Limestone County Schools reached its highest first-day enrollment last week with just over 10,000, and the superintendent expects the number of students in the district to exceed 11,000 this year.
“We opened with 10,048 on day one,” Aug. 5, said Superintendent Tom Sisk. That number is projected to increase as students, including those choosing a virtual education option, continue to enroll.
“Our virtual school is exploding,” Sisk said. “There are 800 kids in the pipeline to be enrolled right now.”
That program, first offered in fall 2016, allows high school students to complete all or part of their coursework online, requiring classroom time with teachers for assessments. Once a student applies, a committee decides if the virtual school environment is the best option for the student.
The Limestone district ended the 2018-2019 school year with 10,751 students, according to Sisk. “We will go over 11,000 this year.”
Sisk said when he came to Limestone County in 2012, the enrollment was about 9,700.
“We’re handling” the growth, he said. “We have some contingency plans, but I don’t want to disclose those yet” before taking the proposals to the Limestone County Board of Education.

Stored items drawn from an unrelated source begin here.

Si 5.168 9.394 6.237
O 8.937 9.77 6.218
Si 8.383 5.905 6.339
Si 7.77 0.373 6.518
Si 5.375 6.476 6.468
Si 1.586 2.216 6.679
Si 9.028 3.075 6.706
O 0.037 2.566 6.885
Si 2.922 4.879 6.873
O 1.899 6.135 7.112
O 2.336 8.826 7.415
O 10.449 7.977 7.583
Si 1.474 7.513 7.892
O 5.347 9.317 7.865
O 8.534 5.994 7.964
O 7.542 0.557 8.113
O 2.355 1.893 8.065
O 5.153 6.781 8.065
O 8.458 3.424 8.204
O 3.437 4.273 8.304
Si 5.214 8.133 8.98
Si 2.932 2.97 9.119
Si 8.52 4.809 9.075
O 10.018 0.967 9.169
Si 8.526 0.582 9.401
O 1.519 7.292 9.491
O 3.824 8.315 9.69
O 4.077 2.388 10.023
O 9.876 4.575 9.991
O 1.741 3.49 10.131
O 6.216 8.568 10.143
O 8.664 9.501 10.06
O 7.426 5.12 10.252
O 7.659 1.344 10.574
Si 2.652 7.648 10.625
Sr 4.284 0.206 10.932
Si 0.376 3.738 10.95
Si 7.553 8.828 11.021
Sr 0.483 10.267 10.958
O 3.183 6.44 11.497
O 7.898 7.374 11.546
O 2.324 8.957 11.488
O 10.377 2.311 11.622
Si 7.396 5.828 11.747
Sr 3.914 4.131 11.86
Si 7.242 1.054 12.131
O 7.257 9.881 12.214
O 0.77 4.604 12.277
O 5.761 1.52 12.428
O 5.986 5.562 12.467
O 2.985 1.755 12.594
O 8.513 5.415 12.865
O 8.332 1.744 13.118
Si 9.95 1.794 13.141
O 10.421 0.263 13.339
Sr 3.807 7.679 13.513
O 4.353 10.018 13.461
O 9.806 7.713 13.833
Si 0.751 4.356 13.896
O 4.777 3.319 14.033
U 4.046 1.317 14.142
Si 9.091 6.294 14.141
O 1.79 8.822 14.123
O 0.227 2.799 14.178
O 2.248 4.638 14.415
O 10.21 5.278 14.692
U 6.138 4.723 14.843
O 7.5 3.596 14.922
O 4.672 5.905 14.912
U 0.303 9.261 15.009
O 2.232 0.665 15.138
O 7.858 6.482 15.233
O 5.025 0.791 15.991
O 9.176 9.084 15.968
O 1.494 6.9 16.076
O 3.375 2.751 16.213
O 10.455 0.708 16.338
O 6.234 8.75 16.323
O 7.485 0.655 16.494
Hf 1.545 1.916 16.525
U 2.771 5.043 16.578
Si 6.15 10.304 16.706
O 1.178 3.947 16.799
O 5.386 4.093 16.787
Hf 7.828 7.62 17.045
O 4.047 6.151 17.368
O 9.68 6.981 17.54
Si 0.774 7.253 17.508
Hf 9.04 0.378 17.681
Hf 4.64 2.148 17.812
O 1.098 8.833 17.784
O 5.552 0.171 18.217
O 2.248 1.383 18.29
O 7.057 6.262 18.399
O 7.914 9.212 18.357
O 1.565 6.189 18.45
O 8.795 2.004 18.691
O 3.569 3.772 18.664
O 6.18 3.023 18.807
Hf 5.408 5.013 18.785
O 3.501 9.312 19.547
O 9.993 10.24 19.477
Hf 1.56 9.766 19.61
O 4.255 1.543 20.033
O 4.295 6.127 19.954
Hf 7.718 2.801 20.092
O 9.086 4.364 20.113
Hf 5.145 10.11 20.117
Hf 2.562 2.585 20.18
Hf 8.169 6.005 20.219
Hf 2.424 6.283 20.267
Hf 8.401 9.375 20.353
O 9.202 7.661 20.481
O 6.561 4.69 20.63
O 6.456 8.519 20.624
O 6.908 0.898 20.691
O 1.44 1.04 20.732
O 1.723 4.452 20.705
O 1.428 8.049 20.679
O 7.907 2.809 22.345
O 7.911 6.295 22.344
O 7.905 9.797 22.344
O 2.659 2.798 22.353
O 2.661 6.304 22.352
O 2.657 9.8 22.352
O 0.133 2.802 22.539
O 5.381 2.802 22.539
O 0.136 6.303 22.544
O 5.384 6.301 22.537
O 0.131 9.802 22.538
O 5.38 9.802 22.54
Hf 1.25 1.052 22.835
Hf 6.497 1.052 22.828
Hf 1.253 4.552 22.835
Hf 6.504 4.551 22.83
Hf 1.252 8.053 22.837
Hf 6.5 8.052 22.827
Hf 3.919 2.8 23.935
Hf 9.166 2.801 23.928
Hf 3.921 6.3 23.933
Hf 9.165 6.299 23.931
Hf 3.915 9.8 23.936
Hf 9.164 9.8 23.928
O 2.624 1.05 24.307
O 7.874 1.053 24.293
O 2.63 4.553 24.305
O 7.877 4.553 24.306
O 7.875 8.049 24.297
O 2.627 8.053 24.308
O 5.067 1.051 24.36
O 10.314 1.051 24.357
O 10.318 4.55 24.359
O 5.071 4.551 24.358
O 5.069 8.05 24.356
O 10.316 8.053 24.36

A slab (Hf24O112Si24Sr4U4), relaxed in r2SCAN:
168
Lattice="10.5 0 0 0 10.5 0 0 0 30" pbc="T T F"
O 9.739 0.756 5.354
O 1.187 9.284 5.484
O 9.006 8.667 5.682
O 8.738 3.546 5.781
O 8.251 6.157 5.765
Si 10.173 9.781 5.94
O 2.245 6.961 6.141
O 3.973 8.956 6.083
O 6.047 0.08 6.199
Si 9.345 2.083 6.264
O 5.645 2.652 6.29
O 3.972 4.904 6.29
O 6.487 8.022 6.352
Si 2.411 8.58 6.355
Si 8.047 7.609 6.479
Si 8.325 4.835 6.702
O 3.032 2.526 6.808
Si 5.438 9.182 6.758
O 0.265 2.458 6.931
Si 4.377 3.445 6.922
Si 6.451 1.424 7.002
O 8.058 1.578 7.125
Si 2.793 5.747 7.069
O 1.712 4.614 7.541
O 6.914 4.845 7.549
Si 1.647 2.975 7.563
O 10.213 9.863 7.561
O 9.506 5.06 7.815
O 2.159 9.079 7.891
O 8.411 7.379 8.088
O 3.34 6.514 8.381
O 5.422 9.258 8.401
O 5.941 1.275 8.535
O 4.755 3.789 8.482
O 0.404 7.352 8.484
Si 0.667 8.96 8.505
Si 9.608 6.411 8.713
Si 6.05 4.673 8.93
O 1.731 2.239 8.992
O 5.578 6.131 9.489
Si 5.744 10.451 9.47
Si 4.079 6.647 9.786
O 0.81 9.379 10.014
O 6.833 3.988 10.16
O 9.412 6.091 10.268
Si 1.159 2.667 10.437
O 0.057 3.82 10.398
O 3.937 8.117 10.403
O 6.965 10.122 10.449
O 4.502 0.16 10.546
O 3.487 5.733 11.012
O 9.409 10.289 11.094
O 2.491 3.313 11.188
O 0.788 1.376 11.259
Si 3.75 9.414 11.332
Si 9.925 5.042 11.425
Si 0.58 10.263 11.364
Si 7.131 4.345 11.732
Si 7.993 9.972 11.712
O 2.334 9.936 11.784
Si 2.489 4.782 11.871
O 8.702 4.061 12.008
O 0.992 5.394 11.998
O 6.974 6 11.964
O 7.875 8.437 12.267
Sr 4.167 2.189 12.679
O 6.017 3.736 12.705
O 4.573 9.002 12.734
O 9.473 6.29 12.805
Si 8.009 6.95 12.822
O 7.629 0.412 12.983
O 0.294 9.838 12.987
O 3.072 4.664 13.346
Sr 4.991 6.047 13.458
O 1.881 1.468 13.826
Si 4.562 9.682 14.231
O 5.262 0.618 14.256
O 7.325 6.883 14.343
Sr 0.94 6.129 14.357
U 0.94 0.16 14.694
O 3.054 9.609 14.847
Hf 7.409 0.736 14.926
O 3.281 6.808 15.222
O 9.241 1.494 15.322
O 0.362 4.021 15.269
O 5.285 8.666 15.308
O 0.023 8.976 15.372
O 7.823 9.521 15.651
Hf 7.075 7.792 16.071
O 1.224 1.471 16.358
O 6.288 1.184 16.726
U 10.227 2.99 16.693
U 3.431 8.016 16.673
O 8.731 4.305 16.994
O 8.773 7.103 16.996
O 1.919 9.219 16.989
O 1.428 6.75 17.11
O 5.552 6.853 17.175
Hf 0.002 8.202 17.24
O 10.119 2.098 18.425
O 6.817 9.45 18.436
O 3.948 9.605 18.376
U 5.562 0.561 18.485
Sr 1.835 0.68 18.55
O 0.265 4.555 18.598
Hf 8.777 5.614 18.56
O 10.475 9.592 18.615
O 3.493 7.174 18.671
O 6.925 4.557 18.758
O 3.526 4.744 18.837
O 4.093 1.91 19.038
Hf 5.404 5.921 19.068
Hf 1.768 5.957 19.097
O 10.284 7.042 19.176
O 7.389 6.916 19.386
O 6.721 1.685 19.569
O 1.761 2.252 20.323
Hf 0.014 3.221 20.284
Hf 3.424 3.388 20.31
Hf 3.58 8.587 20.282
Hf 6.998 8.616 20.3
Hf 7.298 3.38 20.398
Hf 0.183 8.682 20.363
O 1.887 7.396 20.518
O 5.217 7.358 20.511
O 8.896 4.787 20.589
O 1.888 9.875 20.727
O 5.316 9.955 20.665
O 8.896 2.253 20.765
O 5.324 4.434 20.771
O 1.788 4.719 20.793
O 8.798 9.403 20.799
O 0.06 3.492 22.437
O 3.585 3.493 22.439
O 7.073 3.49 22.443
O 0.075 8.742 22.435
O 3.595 8.744 22.432
O 7.085 8.741 22.438
O 0.076 0.77 22.628
O 3.58 0.771 22.626
O 7.079 0.771 22.635
O 0.077 6.018 22.635
O 3.583 6.019 22.636
O 7.079 6.021 22.641
Hf 1.828 4.912 22.92
Hf 5.331 4.906 22.928
Hf 8.825 4.905 22.926
Hf 1.829 10.161 22.912
Hf 5.331 10.157 22.916
Hf 8.827 10.156 22.919
Hf 0.072 2.243 24.02
Hf 3.577 2.242 24.021
Hf 7.075 2.243 24.028
Hf 0.081 7.495 24.021
Hf 3.586 7.497 24.02
Hf 7.083 7.497 24.027
O 1.826 1.102 24.438
O 5.322 1.097 24.444
O 8.828 1.097 24.446
O 1.819 3.542 24.387
O 5.325 3.54 24.405
O 8.819 3.54 24.404
O 8.834 6.35 24.45
O 1.832 6.355 24.444
O 1.836 8.795 24.384
O 5.336 8.793 24.396
O 8.832 8.792 24.398
O 5.33 6.351 24.452

A slab (Hf24O112Si24Sr4U4), relaxed in r2SCAN:
168
Lattice="10.5 0 0 0 10.5 0 0 0 30" pbc="T T F"
O 8.508 2.124 5.435
O 8 7.351 5.446
O 0.157 7.94 5.402
O 2.84 7.321 5.485
O 0.565 1.267 5.589
O 5.411 6.386 5.65
O 2.162 9.77 5.599
O 5.884 2.443 5.674
O 3.276 1.653 5.806
O 7.429 4.682 5.803
O 9.048 9.944 5.8
Si 1.643 8.293 5.982
Si 9.534 1 6.068
Si 7.337 3.072 6.108
Si 6.974 6.236 6.121
Si 9.2 8.319 6.051
Si 1.981 0.748 6.214
Si 3.934 6.487 6.344
Si 4.66 1.943 6.624
O 3.195 5.057 6.569
O 4.979 0.571 7.44
O 1.437 8.235 7.579
O 9.583 1.3 7.671
O 7.467 2.858 7.716
O 4.41 3.12 7.713
O 7.012 6.582 7.723
O 9.196 7.953 7.654
O 4.149 7.168 7.786
O 1.915 0.639 7.86
Si 3.121 4.091 7.857
O 1.792 3.168 7.989
O 7.395 0.229 8.286
Si 8.22 1.629 8.474
Si 5.835 0.018 8.693
Si 8.152 7.243 8.683
O 5.38 9.016 8.946
Si 1.863 1.843 8.951
O 3.063 4.965 9.241
Si 4.572 7.673 9.23
Si 1.637 8.095 9.177
O 0.977 6.648 9.462
O 8.701 6.075 9.706
O 7.672 8.369 9.742
O 3.121 7.976 9.846
O 0.603 1.547 9.911
O 3.139 1.95 9.903
O 8.427 2.113 9.996
O 5.482 0.824 10.062
Si 1.721 5.357 10.051
O 0.572 4.189 10.202
O 5.324 6.607 10.172
O 1.073 9.242 10.184
Si 4.098 1.056 10.841
O 9.139 10.195 10.903
Si 8.139 8.944 11.216
Si 8.68 6.257 11.339
O 3.323 10.22 11.299
U 9.846 1.503 11.471
O 5.435 4.245 11.521
Si 5.635 5.868 11.574
Si 1.811 9.666 11.586
O 1.876 5.454 11.707
Si 0.534 4.487 11.839
O 9.141 7.746 11.754
O 7.19 6.054 11.934
O 4.336 1.925 12.177
O 9.64 5.23 12.15
O 7 9.345 12.22
O 1.037 0.372 12.362
O 0.62 3.125 12.647
O 1.834 8.473 12.705
Si 5.15 3.226 12.751
O 4.655 6.433 12.758
O 8.882 1.402 13.039
O 6.306 2.704 13.709
O 3.99 3.942 13.683
Sr 2.31 1.942 13.91
Sr 6.968 0.241 14.075
O 4.312 0.213 14.411
O 2.003 5.961 14.45
O 9.983 8.842 14.503
U 3.878 5.88 14.621
U 1.198 8.247 14.681
O 5.824 5.927 15.103
O 3.275 8.084 15.14
O 1.936 10.288 15.571
Sr 6.2 3.339 15.981
O 5.895 9.15 15.992
U 3.922 10.05 16.122
O 1.695 2.695 16.171
O 3.821 4.337 16.255
O 0.859 7.645 16.549
O 7.917 1.317 16.629
Hf 6.247 7.301 16.598
O 4.63 1.373 16.721
Si 2.462 3.827 16.986
O 7.815 6.292 17.224
O 4.486 6.732 17.184
Sr 0.645 1.025 17.439
O 1.56 5.109 17.382
O 3.006 0.103 18.222
Hf 1.019 6.749 18.39
Hf 7.752 1.444 18.49
O 2.985 3.089 18.45
O 6.039 0.171 18.648
O 6.183 2.813 18.567
O 9.509 2.53 18.668
O 2.635 8.106 18.674
O 9.797 8.086 18.697
Hf 4.431 1.406 18.848
O 6.271 7.804 18.765
Hf 8.287 6.748 19.071
Hf 4.189 6.835 19.144
O 10.051 5.58 19.274
O 2.408 5.853 19.72
O 8.195 10.393 19.816
O 0.843 0.033 19.851
O 4.764 5.129 19.981
Hf 9.613 3.799 20.144
O 7.754 5.098 20.067
Hf 2.565 9.496 20.141
Hf 6.226 9.352 20.171
Hf 6.248 3.85 20.306
Hf 2.804 4.021 20.269
Hf 9.839 9.307 20.3
O 4.346 0.03 20.419
O 4.425 2.686 20.682
O 0.999 3.166 20.676
O 4.515 8.047 20.711
O 7.97 8.014 20.741
O 7.916 2.643 20.754
O 1.006 8.09 20.773
O 2.721 3.962 22.379
O 6.218 3.969 22.377
O 9.719 3.963 22.374
O 2.722 9.21 22.378
O 6.219 9.218 22.375
O 9.716 9.214 22.375
O 2.719 1.433 22.571
O 6.218 1.441 22.569
O 9.72 1.436 22.571
O 2.718 6.683 22.572
O 6.219 6.691 22.575
O 9.719 6.686 22.566
Hf 0.97 2.55 22.86
Hf 4.468 2.553 22.86
Hf 7.969 2.554 22.858
Hf 0.969 7.799 22.857
Hf 4.467 7.802 22.862
Hf 7.969 7.804 22.858
Hf 2.718 5.213 23.964
Hf 6.218 5.217 23.963
Hf 9.718 5.216 23.958
Hf 2.718 10.464 23.962
Hf 6.218 10.468 23.959
Hf 9.717 10.465 23.96
O 0.968 3.92 24.332
O 4.47 3.921 24.335
O 7.969 3.922 24.331
O 0.967 9.17 24.329
O 4.47 9.171 24.335
O 7.969 9.172 24.333
O 0.968 1.111 24.39
O 4.468 1.113 24.386
O 7.967 1.115 24.384
O 0.966 6.362 24.387
O 4.466 6.363 24.39
O 7.971 6.364 24.385

A slab (Hf24O112Si24Sr4U4), relaxed in r2SCAN:
168
Lattice="10.5 0 0 0 10.5 0 0 0 30" pbc="T T F"
O 2.934 7.616 5.129
O 2.021 5.082 5.283
O 2.283 10.496 5.497
O 10.009 3.853 5.648
O 4.697 5.555 5.687
Si 3.159 6.142 5.813
O 1.854 2.555 5.903
O 7.084 4.106 5.904
Si 2.674 8.983 6.011
Si 1.091 3.98 6.081
O 6.705 0.15 6.262
Si 2.622 1.268 6.481
O 4.266 1.364 6.469
Si 8.585 3.684 6.494
O 9.384 10.019 6.458
Si 6.032 5.204 6.577
O 4.204 9.258 6.588
O 8.49 2.088 6.838
O 6.965 6.523 6.831
O 1.292 8.655 6.843
Si 5.177 0.056 6.868
Si 8.154 0.487 6.989
O 9.471 7.399 7.061
Si 10.236 8.835 7.254
O 2.877 6.383 7.4
O 1.141 4.42 7.647
O 8.774 4.814 7.675
Si 8.352 6.4 7.693
O 2.164 1.002 8.041
O 5.543 4.683 8.051
O 5.476 10.496 8.431
Si 2.068 5.465 8.464
O 8.065 0.122 8.567
O 10.206 9.215 8.834
O 1.049 6.409 9.234
O 7.931 6.747 9.204
O 3.259 4.779 9.361
Si 4.889 5.015 9.497
O 3.57 8.748 9.596
Si 2.302 1.199 9.708
Si 4.635 10.029 9.721
Si 9.031 9.996 9.666
O 5.052 6.559 9.985
O 3.839 0.875 10.148
O 1.937 2.667 10.33
O 1.431 0.109 10.543
O 9.305 0.766 10.631
O 5.593 4.062 10.607
O 8.49 8.824 10.623
Si 8.313 7.225 10.693
Si 4.469 7.874 10.7
Si 0.728 6.517 10.8
O 5.504 9.174 10.838
O 9.665 6.401 11.083
O 1.12 8.038 11.18
O 1.529 5.232 11.435
Si 2.13 3.68 11.618
Si 1.088 9.561 11.717
O 7.275 6.914 11.873
O 3.716 7.443 12.084
O 3.66 3.697 12.174
Si 5.306 3.683 12.182
Si 9.089 0.629 12.255
O 7.548 0.111 12.482
O 5.938 2.216 12.607
O 10.273 9.984 12.56
O 1.231 3.249 12.878
O 2.22 9.473 12.902
O 9.384 1.861 13.184
O 5.923 4.683 13.292
Si 2.677 7.932 13.256
Si 6.382 0.813 13.381
O 1.459 6.877 13.535
O 5.094 10.41 13.688
O 9.22 5.537 13.767
U 7.482 6.773 13.979
U 0.688 5.01 14.243
O 5.798 7.716 14.366
Sr 7.979 3.331 14.507
Sr 1.103 1.413 14.553
O 3.319 7.991 14.723
O 8.454 8.421 14.699
O 7.08 1.116 14.841
O 2.442 4.402 14.999
O 10.381 3.553 15.23
Sr 4.547 5.692 15.215
Hf 4.689 9.378 15.347
O 7.095 5.626 15.487
O 9.986 0.145 15.931
O 3.319 0.2 15.985
U 8.218 10.043 16.206
O 0.726 5.795 16.278
O 6.427 9.395 16.434
O 1.827 2.319 16.853
Sr 1.059 8.058 16.986
Hf 1.851 4.28 17.105
O 4.107 8.335 17.177
O 3.63 5.124 17.31
O 9.1 8.654 17.583
Hf 3.193 1.13 17.74
O 7.79 0.942 17.777
O 4.409 2.74 18.22
O 4.91 0.27 18.433
O 7.828 3.372 18.782
O 2.455 7.207 18.912
O 2.317 10.224 18.98
O 10.338 3.363 19.119
O 2.218 3.992 19.083
U 4.056 8.605 19.099
Hf 9.058 1.693 19.215
Hf 5.973 1.869 19.233
Hf 4.159 4.769 19.246
O 10.426 6.604 19.16
O 5.106 6.641 19.406
O 10.087 10.407 19.351
Hf 8.982 4.912 19.538
O 7.938 6.715 19.526
Hf 9.335 8.373 19.561
O 5.626 3.751 20.189
O 5.782 9.092 20.166
O 7.609 1.091 20.426
Hf 1.474 6.737 20.637
Hf 1.237 3.382 20.732
O 0.597 8.537 20.722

East Limestone High Principal Louis Berry said the number of students enrolled there so far is 1,224, one less than at the end of last school year.
The school has grades six through 12.
“There’s a lot of building going on in this area,” Berry said. “We do expect that (enrollment) number to increase dramatically.”
The Limestone County Commission has approved, since August 2018, 311 subdivision lots, and 32 more lots are on the commission’s agenda for approval Friday, said Commission Chairman Collin Daly.
The Athens school district’s classes resumed on Tuesday.
Athens school officials declined to release enrollment figures until Friday, saying the count right now wouldn’t be a true reflection of actual enrollment.
Enrollment was 4,295 as of Aug. 2, compared to 4,135 at the end of the previous school year, Beth Patton, the assistant superintendent of administration and instruction, said earlier this month.
A significant change for the Athens system this school year is relocating the iAcademy at Athens Elementary, a pre-K through third grade computer science academy, to a building at the former middle school campus on Clinton Street for at least two years. Plans are to tear down the existing elementary building on North Madison Street and build a new school, with a capacity of about 600 students.